RHB Research

Telekom Malaysia - BPL Comes To Hypp TV

kiasutrader
Publish date: Thu, 01 Aug 2013, 09:36 AM

We are mildly positive on TM’s move to acquire selected  Barclays Premier  League  (BPL)  live  matches  from  Astro  as  we  believe  the content will not come cheap and is unlikely to materially affect earnings in the short term. Besides competitive reasons (for Astro), TM may have chosen  to  have  limited  access  to  BPL  to  avoid  squeezing  margins already pressured by high labour costs and HSBB maintenance costs. 
 
  BPL on HyppT V . Telekom Malaysia (TM)’s wholly-owned subsidiary TM Net  SB  yesterday  announced  it  has  entered  into  a  Channel  Supply Agreement  (CSA) with  Astro Malaysia  Holdings  (ASTRO  MK;  BUY,  FV: MYR3.36)  for  the  carriage  of  two  Astro  SuperSport  Channels  on HyppTV.  The  CSA  will  allow  TM’s  broadband  subscribers,  of  both Streamyx  and  UniFi,  access  to  premium  sports  content,  including selected BPL live matches for seasons 2013/14 to 2015/16.  
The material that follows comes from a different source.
DFT results

HISS gives a Si dangling bond (backed by three Si, a model of the Pb1 centre) with added O near the interface of Si4O5N2/Si(001) (d_int = 1.1 Å (in Si, from interface #2)) (remark: one site in one model; the site was built around H, so may be tight; a lower structure may be missing; the passivant also bonds to other atoms; not checked against measurements) a passivation reaction energy (negative if exothermic) exchanging atoms with O2 molecules (Fermi level at mid-gap of Si) of -2.64 eV and a passivation reaction energy (negative if exothermic) from H2O, releasing H2 (Fermi level at mid-gap of Si) of 0.12 eV.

  Mildly positive for TM. With the CSA, Streamyx and UniFi subscribers will be able to have access, albeit on a limited basis, to the BPL through HyppTV. This offers TM the opportunity to uplift its average revenue per user (ARPU), but this may not directly translate into earnings in the short term due to the associated content costs, which we believe will not come cheap.  


  TM to keep watch on margins. Given the high cost of the BPL content –  media  reports  indicate  Astro  having  paid  around  MYR800m  for  the rights to air the three upcoming seasons – it is not surprising that TM will have chosen to have access to only selected BPL matches. We believe TM  would  also  like  to  keep  a  watch  on  its  margins  and  is  therefore unlikely  to  spend  too  much  for  full  access  to  the  BPL  if  this  was  an option.  TM  spends  far  less  on  content  costs  (we  estimate  around MYR200m-MYR300m this year) compared to Astro (roughly MYR1.2bn).


  Investment case. We remain NEUTRAL on TM with an unchanged DCF valuation  (WACC:  8.1%,  TG:  1.5%)  of  MYR5.30.  Management  is keeping its gun powder dry on capital management prospects in view of a MYR2.1bn bond due for repayment later this year while capex remains elevated.  However,  TM’s  gearing  level  looks  comfortable,  which suggests it might refinance the borrowings and thus free up its cashflow.